Sometimes the hardware support that we provide for our systems also fixes issues in hardware from other vendors. We’ve sold a lot of systems over the years with a wide range of hardware configurations. A lot of the components in our hardware are also widely used by other system vendors. Such as a particular Ethernet chip, or the latest NVIDIA graphics card. There’s a lot of regression tests that we use to test some advanced hardware features, and these might coincidentally resolve issues in other systems. As had happened when we worked on hybrid switchable graphics in system76-power for our hybrid graphics laptops.
For everything else though, the majority of the support for hardware-specific issues depends on community support, kernel/firmware updates, or even updates released upstream in certain packages by Ubuntu. Community members who have the same hardware might respond to an issue report with a workaround they found. We might respond to support requests with known solutions we’ve seen reported in the past. Sometimes the community finds a solution that can be generically applied to Pop!_OS.
The best way to get hardware-specific issues resolved is reporting them to the Linux kernel bug reporting mailing list. If a kernel maintainer or developer has that hardware on hand, and is able to write a patch for it which gets merged, then it’ll be included in a future kernel release. We regularly update the kernel in Pop!_OS, so we receive those fixes in bulk without any involvement necessary on our part — outside of packaging and releasing a new kernel.

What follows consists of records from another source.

Relaxed structures: TlHgInCl6

In TlHgInCl6, every Hg atom was replaced by Mg, Zn or Cd. Each began in the structure of TlHgInCl6, and the atoms and the lattice relaxed within its symmetry.

TlHgInCl6 (P312), relaxed in HSE06 (our DFT code):
{"group": "P312", "cell": {"a": 6.808, "c": 7.118}, "sites": [["Cl", "6l", 0.3167, 0.0281, 0.7064], ["Hg", "1f", "2/3", "1/3", 0.5], ["In", "1b", 0, 0, 0.5], ["Tl", "1c", "1/3", "2/3", 0]]}

TlHgInCl6 (P312), relaxed in optB88-vdW (VASP) (doubtful: it relaxed to a cell whose proportions differ from the given one's by over 8%):
{"group": "P312", "cell": {"a": 6.87, "c": 6.598}, "sites": [["Cl", "6l", 0.3168, 0.0341, 0.7287], ["Hg", "1f", "2/3", "1/3", 0.5], ["In", "1b", 0, 0, 0.5], ["Tl", "1c", "1/3", "2/3", 0]]}

TlMgInCl6 (P312), relaxed in PBEsol (our DFT code):
{"group": "P312", "cell": {"a": 6.517, "c": 6.986}, "sites": [["Cl", "6l", 0.336, 0.0378, 0.7058], ["In", "1b", 0, 0, 0.5], ["Mg", "1f", "2/3", "1/3", 0.5], ["Tl", "1c", "1/3", "2/3", 0]]}

TlMgInCl6 (P312), relaxed in optB88-vdW (VASP):
{"group": "P312", "cell": {"a": 6.601, "c": 6.784}, "sites": [["Cl", "6l", 0.338, 0.0459, 0.7152], ["In", "1b", 0, 0, 0.5], ["Mg", "1f", "2/3", "1/3", 0.5], ["Tl", "1c", "1/3", "2/3", 0]]}

TlZnInCl6 (P312), relaxed in PBEsol (our DFT code):
{"group": "P312", "cell": {"a": 6.442, "c": 7.016}, "sites": [["Cl", "6l", 0.342, 0.0401, 0.7028], ["In", "1b", 0, 0, 0.5], ["Tl", "1c", "1/3", "2/3", 0], ["Zn", "1f", "2/3", "1/3", 0.5]]}

TlZnInCl6 (P312), relaxed in r2SCAN (our DFT code):
{"group": "P312", "cell": {"a": 6.475, "c": 7.149}, "sites": [["Cl", "6l", 0.3407, 0.0389, 0.6996], ["In", "1b", 0, 0, 0.5], ["Tl", "1c", "1/3", "2/3", 0], ["Zn", "1f", "2/3", "1/3", 0.5]]}

TlZnInCl6 (P312), relaxed in optB88-vdW (VASP):
{"group": "P312", "cell": {"a": 6.551, "c": 6.82}, "sites": [["Cl", "6l", 0.3409, 0.0461, 0.7131], ["In", "1b", 0, 0, 0.5], ["Tl", "1c", "1/3", "2/3", 0], ["Zn", "1f", "2/3", "1/3", 0.5]]}

TlCdInCl6 (P312), relaxed in PBEsol (our DFT code):
{"group": "P312", "cell": {"a": 6.673, "c": 6.905}, "sites": [["Cd", "1f", "2/3", "1/3", 0.5], ["Cl", "6l", 0.3233, 0.0305, 0.7122], ["In", "1b", 0, 0, 0.5], ["Tl", "1c", "1/3", "2/3", 0]]}

TlCdInCl6 (P312), relaxed in r2SCAN (our DFT code):
{"group": "P312", "cell": {"a": 6.716, "c": 7.025}, "sites": [["Cd", "1f", "2/3", "1/3", 0.5], ["Cl", "6l", 0.3219, 0.0297, 0.7092], ["In", "1b", 0, 0, 0.5], ["Tl", "1c", "1/3", "2/3", 0]]}

TlCdInCl6 (P312), relaxed in optB88-vdW (VASP) (doubtful: it relaxed to a cell whose proportions differ from the given one's by over 8%):
{"group": "P312", "cell": {"a": 6.796, "c": 6.647}, "sites": [["Cd", "1f", "2/3", "1/3", 0.5], ["Cl", "6l", 0.3226, 0.038, 0.7254], ["In", "1b", 0, 0, 0.5], ["Tl", "1c", "1/3", "2/3", 0]]}

TlCdInCl6 (P312), held on the lattice of TlHgInCl6, relaxed in HSE06 (our DFT code):
{"group": "P312", "cell": {"a": 6.81, "c": 7.117}, "sites": [["Cd", "1f", "2/3", "1/3", 0.5], ["Cl", "6l", 0.3206, 0.0327, 0.7047], ["In", "1b", 0, 0, 0.5], ["Tl", "1c", "1/3", "2/3", 0]]}

TlCdInCl6 (P312), held on the lattice of TlHgInCl6, relaxed in PBEsol (our DFT code):
{"group": "P312", "cell": {"a": 6.734, "c": 6.859}, "sites": [["Cd", "1f", "2/3", "1/3", 0.5], ["Cl", "6l", 0.323, 0.0326, 0.7126], ["In", "1b", 0, 0, 0.5], ["Tl", "1c", "1/3", "2/3", 0]]}

TlCdInCl6 (P312), held on the lattice of TlHgInCl6, relaxed in r2SCAN (our DFT code):
{"group": "P312", "cell": {"a": 6.78, "c": 6.981}, "sites": [["Cd", "1f", "2/3", "1/3", 0.5], ["Cl", "6l", 0.3216, 0.0319, 0.7096], ["In", "1b", 0, 0, 0.5], ["Tl", "1c", "1/3", "2/3", 0]]}

TlCdInCl6 (P312), held on the lattice of TlHgInCl6, relaxed in optB88-vdW (VASP) (doubtful: it relaxed to a cell whose proportions differ from the given one's by over 8%):
{"group": "P312", "cell": {"a": 6.87, "c": 6.598}, "sites": [["Cd", "1f", "2/3", "1/3", 0.5], ["Cl", "6l", 0.3222, 0.0394, 0.7256], ["In", "1b", 0, 0, 0.5], ["Tl", "1c", "1/3", "2/3", 0]]}

C 0 2.822 9.923
C 3.181 2.822 9.923
C 0 5.263 9.923
C 3.181 5.263 9.923
Hf 0 9.337 9.923
Hf 3.181 9.337 9.923
Hf 0 14.602 9.923
Hf 3.181 14.602 9.923
Sc 1.59 1.389 10.841
Sc 4.771 1.389 10.841
Hf 1.59 6.603 10.841
Hf 4.771 6.603 10.841
C 1.59 10.694 10.841
C 4.771 10.694 10.841
C 1.59 13.164 10.841
C 4.771 13.164 10.841
W 0 3.998 11.759
W 3.181 3.998 11.759
C 0 7.979 11.759
C 3.181 7.979 11.759
W 0 11.95 11.759
W 3.181 11.95 11.759
C 0 15.865 11.759
C 3.181 15.865 11.759
C 1.59 2.822 12.678
C 4.771 2.822 12.678
C 1.59 5.263 12.678
C 4.771 5.263 12.678
Hf 1.59 9.337 12.678
Hf 4.771 9.337 12.678
Hf 1.59 14.602 12.678
Hf 4.771 14.602 12.678
Sc 0 1.389 13.596
Sc 3.181 1.389 13.596
Hf 0 6.603 13.596
Hf 3.181 6.603 13.596
C 0 10.694 13.596
C 3.181 10.694 13.596
C 0 13.164 13.596
C 3.181 13.164 13.596
W 1.59 11.924 14.418
W 4.771 11.923 14.482
C 4.771 0 14.568
C 1.59 7.93 14.575
C 4.771 7.917 14.575
C 1.59 15.857 14.574
Hf 3.202 9.338 15.373
Hf 6.34 9.338 15.373
Hf 3.201 14.531 15.367
Hf 6.341 14.531 15.367
C 1.59 10.622 16.197
C 1.59 13.202 16.188
C 4.771 10.662 16.386
C 4.771 13.164 16.391
W 0.199 11.922 17.058
W 2.98 11.922 17.058
N 1.589 11.91 18.391

A (10-10) slab with N added as an adsorbate (36 C, 18 Hf, 1 N, 6 Sc and 12 W atoms), relaxed in r2SCAN with the first 56 atoms held:
73
Lattice="6.3616 0 0 0 15.87 0 0 0 26.0186" pbc="T T F"
W 0 3.994 6.661
W 3.181 3.994 6.661
C 1.59 2.717 7.19
C 4.771 2.717 7.19
C 1.59 5.339 7.177
C 4.771 5.339 7.177
Sc 0 1.302 8.113
Sc 3.181 1.302 8.113
Hf 0 6.634 8.139
Hf 3.181 6.634 8.139
C 1.59 8.035 8.945
C 4.771 8.035 8.945
W 1.59 4 9.045
W 4.771 4 9.045
C 1.59 15.822 8.955
C 4.771 15.822 8.955
C 0 2.822 9.923
C 3.181 2.822 9.923
C 0 5.263 9.923
C 3.181 5.263 9.923
Hf 0 9.337 9.923
Hf 3.181 9.337 9.923
Hf 0 14.602 9.923
Hf 3.181 14.602 9.923
Sc 1.59 1.389 10.841
Sc 4.771 1.389 10.841
Hf 1.59 6.603 10.841
Hf 4.771 6.603 10.841
C 1.59 10.694 10.841
C 4.771 10.694 10.841
C 1.59 13.164 10.841
C 4.771 13.164 10.841
W 0 3.998 11.759
W 3.181 3.998 11.759
C 0 7.979 11.759
C 3.181 7.979 11.759
W 0 11.95 11.759
W 3.181 11.95 11.759
C 0 15.865 11.759
C 3.181 15.865 11.759
C 1.59 2.822 12.678
C 4.771 2.822 12.678
C 1.59 5.263 12.678
C 4.771 5.263 12.678
Hf 1.59 9.337 12.678
Hf 4.771 9.337 12.678
Hf 1.59 14.602 12.678
Hf 4.771 14.602 12.678
Sc 0 1.389 13.596
Sc 3.181 1.389 13.596
Hf 0 6.603 13.596
Hf 3.181 6.603 13.596
C 0 10.694 13.596
C 3.181 10.694 13.596
C 0 13.164 13.596
C 3.181 13.164 13.596
C 1.59 -0.001 14.546
W 1.59 11.907 14.472
W 4.771 11.922 14.477
C 4.771 0 14.584
C 1.59 7.919 14.584
C 4.771 7.914 14.572
Hf 3.187 9.299 15.374
Hf 6.355 9.299 15.374
Hf 0 14.58 15.361
Hf 3.18 14.58 15.361
C 1.59 10.676 16.226
C 4.771 13.23 16.324
C 4.771 10.564 16.373
C 1.59 13.55 16.796
W 3.243 11.948 16.908
W 6.3 11.948 16.908
N 1.59 12.785 17.891

A (10-10) slab with N added as an adsorbate (36 C, 18 Hf, 1 N, 6 Sc and 12 W atoms), relaxed in r2SCAN with the first 56 atoms held:
73
Lattice="6.3616 0 0 0 15.87 0 0 0 26.0186" pbc="T T F"
W 0 11.932 6.627
W 3.181 11.932 6.627
C 1.59 10.613 7.193
C 4.771 10.613 7.193
C 1.59 13.224 7.19
C 4.771 13.224 7.19
Hf 0 9.307 8.142
Hf 3.181 9.307 8.142
Hf 0 14.571 8.146
Hf 3.181 14.571 8.146
C 1.59 0.01 8.943
C 4.771 0.01 8.943
C 1.59 7.917 8.943
C 4.771 7.917 8.943
W 1.59 11.929 9.043
W 4.771 11.929 9.043
Sc 0 1.389 9.923
Sc 3.181 1.389 9.923
Hf 0 6.603 9.923
Hf 3.181 6.603 9.923
C 0 10.694 9.923
C 3.181 10.694 9.923
C 0 13.164 9.923
C 3.181 13.164 9.923
C 1.59 2.822 10.841
C 4.771 2.822 10.841
C 1.59 5.263 10.841
C 4.771 5.263 10.841
Hf 1.59 9.337 10.841
Hf 4.771 9.337 10.841
Hf 1.59 14.602 10.841
Hf 4.771 14.602 10.841
W 0 3.998 11.759
W 3.181 3.998 11.759
C 0 7.979 11.759
C 3.181 7.979 11.759
W 0 11.95 11.759
W 3.181 11.95 11.759
C 0 15.865 11.759
C 3.181 15.865 11.759
Sc 1.59 1.389 12.678
Sc 4.771 1.389 12.678
Hf 1.59 6.603 12.678
Hf 4.771 6.603 12.678
C 1.59 10.694 12.678
C 4.771 10.694 12.678
C 1.59 13.164 12.678
C 4.771 13.164 12.678
C 0 2.822 13.596
C 3.181 2.822 13.596
C 0 5.263 13.596
C 3.181 5.263 13.596
Hf 0 9.337 13.596
Hf 3.181 9.337 13.596
Hf 0 14.602 13.596
Hf 3.181 14.602 13.596
W 1.578 4.022 14.441
W 4.778 3.999 14.444
C 1.603 8.03 14.579
C 4.782 8.025 14.568
C 1.58 15.836 14.563
C 4.754 15.835 14.564
Sc 3.174 1.311 15.418
Hf 0.019 6.616 15.394
Hf 3.213 6.617 15.387
Sc 6.292 1.252 15.471
C 4.724 2.762 16.209
C 1.624 5.301 16.289
C 4.85 5.3 16.396
W 0.117 3.903 16.783
W 3.164 3.988 16.857
N 0.798 1.929 17.48
C 1.845 2.607 17.529

A (10-10) slab (36 C, 18 Hf, 6 Sc and 12 W atoms), relaxed in HSE06+D4 with the first 56 atoms held:
72
Lattice="6.3616 0 0 0 15.87 0 0 0 26.0186" pbc="T T F"
W 0 11.932 6.627
W 3.181 11.932 6.627
C 1.59 10.613 7.193
C 4.771 10.613 7.193
C 1.59 13.224 7.19
C 4.771 13.224 7.19
Hf 0 9.307 8.142
Hf 3.181 9.307 8.142
Hf 0 14.571 8.146
Hf 3.181 14.571 8.146
C 1.59 0.01 8.943
C 4.771 0.01 8.943
C 1.59 7.917 8.943
C 4.771 7.917 8.943
W 1.59 11.929 9.043
W 4.771 11.929 9.043
Sc 0 1.389 9.923
Sc 3.181 1.389 9.923
Hf 0 6.603 9.923
Hf 3.181 6.603 9.923
C 0 10.694 9.923
C 3.181 10.694 9.923
C 0 13.164 9.923
C 3.181 13.164 9.923
C 1.59 2.822 10.841
C 4.771 2.822 10.841
C 1.59 5.263 10.841
C 4.771 5.263 10.841
Hf 1.59 9.337 10.841
Hf 4.771 9.337 10.841
Hf 1.59 14.602 10.841
Hf 4.771 14.602 10.841
W 0 3.998 11.759
W 3.181 3.998 11.759
C 0 7.979 11.759
C 3.181 7.979 11.759
W 0 11.95 11.759
W 3.181 11.95 11.759
C 0 15.865 11.759
C 3.181 15.865 11.759
Sc 1.59 1.389 12.678
Sc 4.771 1.389 12.678
Hf 1.59 6.603 12.678
Hf 4.771 6.603 12.678
C 1.59 10.694 12.678
C 4.771 10.694 12.678
C 1.59 13.164 12.678
C 4.771 13.164 12.678
C 0 2.822 13.596
C 3.181 2.822 13.596
C 0 5.263 13.596
C 3.181 5.263 13.596
Hf 0 9.337 13.596
Hf 3.181 9.337 13.596
Hf 0 14.602 13.596
Hf 3.181 14.602 13.596
W 1.59 4.003 14.455
W 4.771 4.003 14.455
C 1.59 15.839 14.543
C 4.771 15.839 14.543
C 1.59 8.03 14.564
C 4.771 8.03 14.564
Sc 0 1.31 15.374
Sc 3.181 1.31 15.374
Hf 0 6.634 15.366
Hf 3.181 6.634 15.366
C 1.59 2.718 16.284
C 4.771 2.718 16.284
C 1.59 5.325 16.321
C 4.771 5.325 16.321
W 0 3.99 16.813
W 3.181 3.99 16.813

A (10-10) slab with H added as an adsorbate (36 C, 1 H, 18 Hf, 6 Sc and 12 W atoms), relaxed in HSE06+D4 with the first 56 atoms held:
73
Lattice="6.3616 0 0 0 15.87 0 0 0 26.0186" pbc="T T F"
W 0 11.932 6.627
W 3.181 11.932 6.627
C 1.59 10.613 7.193
C 4.771 10.613 7.193
C 1.59 13.224 7.19
C 4.771 13.224 7.19
Hf 0 9.307 8.142
Hf 3.181 9.307 8.142
Hf 0 14.571 8.146
Hf 3.181 14.571 8.146
C 1.59 0.01 8.943
C 4.771 0.01 8.943
C 1.59 7.917 8.943
C 4.771 7.917 8.943
W 1.59 11.929 9.043
W 4.771 11.929 9.043
Sc 0 1.389 9.923
Sc 3.181 1.389 9.923
Hf 0 6.603 9.923
Hf 3.181 6.603 9.923
C 0 10.694 9.923
C 3.181 10.694 9.923
C 0 13.164 9.923
C 3.181 13.164 9.923
C 1.59 2.822 10.841
C 4.771 2.822 10.841
C 1.59 5.263 10.841
C 4.771 5.263 10.841
Hf 1.59 9.337 10.841
Hf 4.771 9.337 10.841
Hf 1.59 14.602 10.841
Hf 4.771 14.602 10.841
W 0 3.998 11.759
W 3.181 3.998 11.759
C 0 7.979 11.759
C 3.181 7.979 11.759
W 0 11.95 11.759
W 3.181 11.95 11.759
C 0 15.865 11.759
C 3.181 15.865 11.759
Sc 1.59 1.389 12.678
Sc 4.771 1.389 12.678
Hf 1.59 6.603 12.678
Hf 4.771 6.603 12.678
C 1.59 10.694 12.678
C 4.771 10.694 12.678
C 1.59 13.164 12.678
C 4.771 13.164 12.678
C 0 2.822 13.596
C 3.181 2.822 13.596
C 0 5.263 13.596
C 3.181 5.263 13.596
Hf 0 9.337 13.596
Hf 3.181 9.337 13.596
Hf 0 14.602 13.596
Hf 3.181 14.602 13.596
W 1.59 4.012 14.46
W 4.771 4.018 14.463
C 1.59 8.035 14.565
C 4.771 8.036 14.564
C 1.59 15.813 14.631
C 4.771 15.845 14.554
Sc 3.21 1.381 15.368
Sc 6.332 1.381 15.368
Hf 0 6.642 15.365
Hf 3.181 6.642 15.365
H 1.591 15.59 15.73
C 1.59 2.736 16.288
C 4.771 2.738 16.292
C 1.59 5.336 16.321
C 4.771 5.338 16.319
W 0.001 4.016 16.834
W 3.179 4.016 16.834

A (10-10) slab (36 C, 18 Hf, 6 Sc and 12 W atoms), relaxed in HSE06+D4 with the first 56 atoms held:
72
Lattice="6.3616 0 0 0 15.87 0 0 0 26.0186" pbc="T T F"
W 0 3.994 6.661
W 3.181 3.994 6.661
C 1.59 2.717 7.19
C 4.771 2.717 7.19
C 1.59 5.339 7.177
C 4.771 5.339 7.177
Sc 0 1.302 8.113
Sc 3.181 1.302 8.113
Hf 0 6.634 8.139
Hf 3.181 6.634 8.139
C 1.59 8.035 8.945
C 4.771 8.035 8.945
W 1.59 4 9.045
W 4.771 4 9.045
C 1.59 15.822 8.955
C 4.771 15.822 8.955
C 0 2.822 9.923
C 3.181 2.822 9.923
C 0 5.263 9.923
C 3.181 5.263 9.923
Hf 0 9.337 9.923
Hf 3.181 9.337 9.923
Hf 0 14.602 9.923
Hf 3.181 14.602 9.923
Sc 1.59 1.389 10.841
Sc 4.771 1.389 10.841
Hf 1.59 6.603 10.841
Hf 4.771 6.603 10.841
C 1.59 10.694 10.841
C 4.771 10.694 10.841
C 1.59 13.164 10.841
C 4.771 13.164 10.841
W 0 3.998 11.759
W 3.181 3.998 11.759
C 0 7.979 11.759
C 3.181 7.979 11.759
W 0 11.95 11.759
W 3.181 11.95 11.759
C 0 15.865 11.759
C 3.181 15.865 11.759
C 1.59 2.822 12.678
C 4.771 2.822 12.678
C 1.59 5.263 12.678
C 4.771 5.263 12.678
Hf 1.59 9.337 12.678
Hf 4.771 9.337 12.678
Hf 1.59 14.602 12.678
Hf 4.771 14.602 12.678
Sc 0 1.389 13.596
Sc 3.181 1.389 13.596
Hf 0 6.603 13.596
Hf 3.181 6.603 13.596
C 0 10.694 13.596
C 3.181 10.694 13.596
C 0 13.164 13.596
C 3.181 13.164 13.596
W 1.59 11.932 14.459
W 4.771 11.932 14.459
C 1.59 0.018 14.565
C 4.771 0.018 14.565
C 1.59 7.925 14.568
C 4.771 7.925 14.568
Hf 0 9.31 15.362
Hf 3.181 9.31 15.362
Hf 0 14.579 15.359
Hf 3.181 14.579 15.359
C 1.59 10.633 16.286
C 4.771 10.633 16.286
C 1.59 13.22 16.296
C 4.771 13.22 16.296
W 0 11.938 16.853
W 3.181 11.938 16.853

A (10-10) slab with N added as an adsorbate (36 C, 18 Hf, 1 N, 6 Sc and 12 W atoms), relaxed in HSE06+D4 with the first 56 atoms held:
73
Lattice="6.3616 0 0 0 15.87 0 0 0 26.0186" pbc="T T F"
W 0 3.994 6.661
W 3.181 3.994 6.661
C 1.59 2.717 7.19
C 4.771 2.717 7.19
C 1.59 5.339 7.177
C 4.771 5.339 7.177
Sc 0 1.302 8.113
Sc 3.181 1.302 8.113
Hf 0 6.634 8.139
Hf 3.181 6.634 8.139
C 1.59 8.035 8.945
C 4.771 8.035 8.945
W 1.59 4 9.045
W 4.771 4 9.045
C 1.59 15.822 8.955
C 4.771 15.822 8.955
C 0 2.822 9.923
C 3.181 2.822 9.923
C 0 5.263 9.923
C 3.181 5.263 9.923
Hf 0 9.337 9.923
Hf 3.181 9.337 9.923
Hf 0 14.602 9.923
Hf 3.181 14.602 9.923
Sc 1.59 1.389 10.841
Sc 4.771 1.389 10.841
Hf 1.59 6.603 10.841
Hf 4.771 6.603 10.841
C 1.59 10.694 10.841
C 4.771 10.694 10.841
C 1.59 13.164 10.841
C 4.771 13.164 10.841
W 0 3.998 11.759
W 3.181 3.998 11.759
C 0 7.979 11.759
C 3.181 7.979 11.759
W 0 11.95 11.759
W 3.181 11.95 11.759
C 0 15.865 11.759
C 3.181 15.865 11.759
C 1.59 2.822 12.678
C 4.771 2.822 12.678
C 1.59 5.263 12.678
C 4.771 5.263 12.678
Hf 1.59 9.337 12.678
Hf 4.771 9.337 12.678
Hf 1.59 14.602 12.678
Hf 4.771 14.602 12.678
Sc 0 1.389 13.596
Sc 3.181 1.389 13.596
Hf 0 6.603 13.596
Hf 3.181 6.603 13.596
C 0 10.694 13.596
C 3.181 10.694 13.596
C 0 13.164 13.596
C 3.181 13.164 13.596
C 1.59 0.005 14.54
W 1.59 11.908 14.456
W 4.771 11.921 14.459
C 4.771 0.006 14.574
C 1.59 7.928 14.574
C 4.771 7.919 14.564
Hf 3.182 14.585 15.342
Hf 6.36 14.585 15.342
Hf 3.186 9.299 15.358
Hf 6.356 9.299 15.358
C 1.59 10.688 16.19
C 4.771 10.578 16.338
C 4.771 13.216 16.277
C 1.59 13.508 16.724
W 3.245 11.952 16.876
W 6.297 11.952 16.876
N 1.59 12.767 17.837

A (10-10) slab with N added as an adsorbate (36 C, 18 Hf, 1 N, 6 Sc and 12 W atoms), relaxed in HSE06+D4 with the first 56 atoms held:
73
Lattice="6.3616 0 0 0 15.87 0 0 0 26.0186" pbc="T T F"
W 0 3.994 6.661
W 3.181 3.994 6.661
C 1.59 2.717 7.19
C 4.771 2.717 7.19
C 1.59 5.339 7.177
C 4.771 5.339 7.177
Sc 0 1.302 8.113
Sc 3.181 1.302 8.113
Hf 0 6.634 8.139
Hf 3.181 6.634 8.139
C 1.59 8.035 8.945
C 4.771 8.035 8.945
W 1.59 4 9.045
W 4.771 4 9.045
C 1.59 15.822 8.955
C 4.771 15.822 8.955
C 0 2.822 9.923
C 3.181 2.822 9.923
C 0 5.263 9.923
C 3.181 5.263 9.923
Hf 0 9.337 9.923
Hf 3.181 9.337 9.923
Hf 0 14.602 9.923
Hf 3.181 14.602 9.923
Sc 1.59 1.389 10.841
Sc 4.771 1.389 10.841
Hf 1.59 6.603 10.841
Hf 4.771 6.603 10.841
C 1.59 10.694 10.841
C 4.771 10.694 10.841
C 1.59 13.164 10.841
C 4.771 13.164 10.841
W 0 3.998 11.759
W 3.181 3.998 11.759
C 0 7.979 11.759
C 3.181 7.979 11.759
W 0 11.95 11.759
W 3.181 11.95 11.759
C 0 15.865 11.759
C 3.181 15.865 11.759
C 1.59 2.822 12.678
C 4.771 2.822 12.678
C 1.59 5.263 12.678
C 4.771 5.263 12.678
Hf 1.59 9.337 12.678
Hf 4.771 9.337 12.678
Hf 1.59 14.602 12.678
Hf 4.771 14.602 12.678
Sc 0 1.389 13.596
Sc 3.181 1.389 13.596
Hf 0 6.603 13.596
Hf 3.181 6.603 13.596
C 0 10.694 13.596
C 3.181 10.694 13.596
C 0 13.164 13.596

On the other hand, if you happen to be a hardware vendor and you want us to officially support your hardware, you can contact System76 for a Pop!_OS support deal as HP did with the HP Dev One. We treat the HP Dev One with the same level of care and respect as our own hardware. Implemented features in Pop!_OS to enhance support for it. It’s part of our hardware lineup for regression testing. Our support team can provide training and assistance with Linux and Pop-related issues.